Raku Kilns

Firing, Burners, Temperatures, and Building Kilns from Plans

Have designs for building raku kilns or plans to find a kiln for sale? Learn about raku burners, safety, temperatures and supplies here.

Smoke, crackle, and iridescent glazes are just part of what you get when firing a raku ceramic kiln. This exciting method of firing pottery is also one of the easiest and most satisfying techniques.

While most gas, wood, and electric kilns fire and cool over several days, raku pottery fires in hours.

Raku also combines some of the techniques used in the other firing methods to produce it's unique, nearly instant results.

How a Raku Ceramic Kiln Works

Raku firing is done in three parts.

1) First, the pottery is bisque fired in an electric kiln, just like almost every other firing technique.

2) Second, the pottery is glazed and fired in a simple gas kiln using a raku kiln burner such as a venturi burner.

3) Finally, when the pottery is at it's hottest temperature, the red hot ware is pulled out of the kiln and enclosed in a garbage can filled with combustible material such as newspaper or leaves.

Why the garbage can? The garbage can serves as a reduction chamber for the pottery. It is usually filled with a light, dry material such as newspaper, leaves, or straw.

The red hot pottery ignites the material, which in turn burns up all of the oxygen in the closed garbage can. The flame desperately searching for oxygen, pulls oxygen out of the surfaces of the pottery, while replacing it with carbon.

The result is that most unglazed surfaces in raku turn a smoky gray or black. The glazed surfaces, on the other hand, react with the carbon to create beautiful, spontaneous effects in the glaze.

The Ups and Downs of Raku

The upside of raku pottery is the bright, exciting, spontaneous glaze effects it produces. The other upside is how quickly a pot can go from boring bisque to brilliantly finished pot.

The downside of raku is that it is not very functional. The rapid heating and cooling of the clay causes it to develop a spider web of cracks. These cracks create appealing visual effects, but they take away from the pot's ability to hold water.
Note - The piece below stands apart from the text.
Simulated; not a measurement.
{"formula": "Sc2IrGa8", "space_group": "P4/mmm", "property": "optical response and colour of a metal", "method": {"name": "r²SCAN", "program": "dft", "known_error": "In our tests on 21 metals, its reflectance near 633 nm missed the measured one by 4 percentage points in the median, but by 19 to 28 in copper, TiN and AuAl₂, and in an earlier test by 38 in VN."}, "notes": ["The spectrum is that of independent particles, without local fields or spin–orbit coupling. The free electrons' damping isn't calculated, but taken as 0.1 eV. The transitions between bands are smeared by 0.1 eV, and their lifetimes, which would smooth peaks and dips, are left out.", "A reflectance is a flat surface's at normal incidence, and the colour is that of its mirror reflection in daylight. They and ε are means over polarisations. The film is free-standing and has that mean ε, and the sunlight is AM1.5G. The sphere is far smaller than the wavelength, and a value for a range is a mean over photon energy.", "The lowest plasmon is taken as the first energy at which ε₁ rises through zero with an ε₂ under 2, or under 5 if that zero is sharp. The strongest peak of energy loss can lie far higher. Over 8 eV ε₁ often grazes zero, so the plasmon can be many eV wide, and another zero could have counted. Its energy hasn't been tested against measurement."], "structure": {"cell": {"a": 4.166, "c": 10.764}, "sites": [["Sc", "2g", 0, 0, 0.3123], ["Ir", "1a", 0, 0, 0], ["Ga", "2e", 0, 0.5, 0.5], ["Ga", "2h", 0.5, 0.5, 0.3084], ["Ga", "4i", 0, 0.5, 0.1298]], "relaxed_in": "r²SCAN", "starting_structure": "a calculated one from the Alexandria database"}, "values": {"unscreened_plasma_energy_of_free_electrons_eV": 5.22, "least_unscreened_plasma_energy_over_polarisations_eV": 4.1, "polarisation_of_plasmon_and_onset": "across c", "lowest_plasmon_eV": 14.97, "interband_onset_eV": null, "reflectance_percent": {"450 nm": 60, "550 nm": 62, "633 nm": 61, "650 nm": 61}, "permittivity_at_633_nm": {"ε1": -2.5, "ε2": 30}, "interband_ε2": {"0.5 eV": 47, "0.75 eV": 39, "1 eV": 33, "1.25 eV": 37, "1.5 eV": 30, "2 eV": 29, "3 eV": 17, "5 eV": 8.9}, "plasmonic_quality_−ε1/ε2_at_633_nm": 0.08, "colour_CIELAB": {"L*": 83, "a*": 0, "b*": 1, "C*": 1}, "sunlight_absorbed_by_an_opaque_piece_percent": 37, "daylight_through_a_10_nm_film_percent": 16, "width_of_hyperbolic_range_eV": 0.0, "absorption_of_a_small_sphere_in_water_um2_per_um3": {"400 to 700 nm": 12, "700 to 1350 nm": 4.4}, "mean_interband_ε2_from_800_to_2500_nm": 37}, "ground_state": {"method": "r²SCAN", "program": "dft", "energy_above_hull_meV_per_atom": 1, "magnetic_order": "none"}, "notes_on_the_results": {"notes": ["The free electrons' plasma energy is 5.22 eV (5.7 across c and 4.1 along c). The plasmon is given for light polarised across c, where the crystal conducts best. That polarisation's ε₁ first rises through zero at 1.48 eV, but with an ε₂ of 26 that is too damped to count as a plasmon. The lowest zero that is sharp, or has little loss, is the plasmon at 14.97 eV.", "For light polarised across c, the ε₂ of the transitions between bands is already over 1 at 0.3 eV, the lowest energy that is looked at, so no onset is given. A clear window, in which it stays under 1 just above the plasmon, is looked for only where the plasmon lies under 5 eV.", "At 633 nm, by axis, ε is −5.6 + 33i across c and 3.6 + 24i along c. Depending on the polarisation, it reflects 64% across c and 55% along c, a contrast of 10 points by the unrounded values.", "The absorption of a small sphere of it in water has no strong, clear peak between 0.5 and 5 eV, but rises to 56 μm² per μm³ by 5 eV. The sphere's plasmon needs ε₁ near −3.5 and a small ε₂.", "From 1.86 eV to 2.36 eV, ε₁ is negative for one polarisation and positive for another, and that is the widest of several such stretches. But to count as hyperbolic it has to be larger in size than ε₂ in both, and no such range is 0.05 eV wide. Within that stretch it comes nearest at 2.00 eV, where ε is −6.9 + 31i across c and 4.3 + 25i along c."]}, "run_times": {"this_property": ["r²SCAN single point with independent-particle optics (11 atoms, 324 k-points, 71 empty bands): 16 min on 4 vCPUs (AMD EPYC)."]}}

The other downside is the amount of smoke the process produces. This can be more or less of an issue depending on your neighbors.

Building a Raku Kiln

If you'd rather not search for a complete raku kit for sale you can get plans to build your own kiln. They require relatively few kiln parts and raku kiln supplies are fairly inexpensive.

You basically need a platform of fire brick, a metal cage wrapped in ceramic fiber blanket (be sure to use the right materials here), and a gas kiln burner.

You can put this together yourself or buy a tried and true design in a kit from a kiln manufacturer along with plans for building it.

Safety Using and Building Raku Kilns

This does not include all of the safety advice you will need but here is an overview of some safety considerations. Please do additional research and check with your kiln supplies manufacturer for more safety information.

Be careful when using ceramic fiber blanket material as it can be harmful to your lungs and eyes. Also remember you are handling clay pots at around 1800-1900 degrees around open gas flames and the risks of starting a fire are high. Finally, avoid using galvanized material for the kiln body as the vapors can be very harmful to breathe. Thanks for learning about the raku ceramic kiln, and Happy Potting.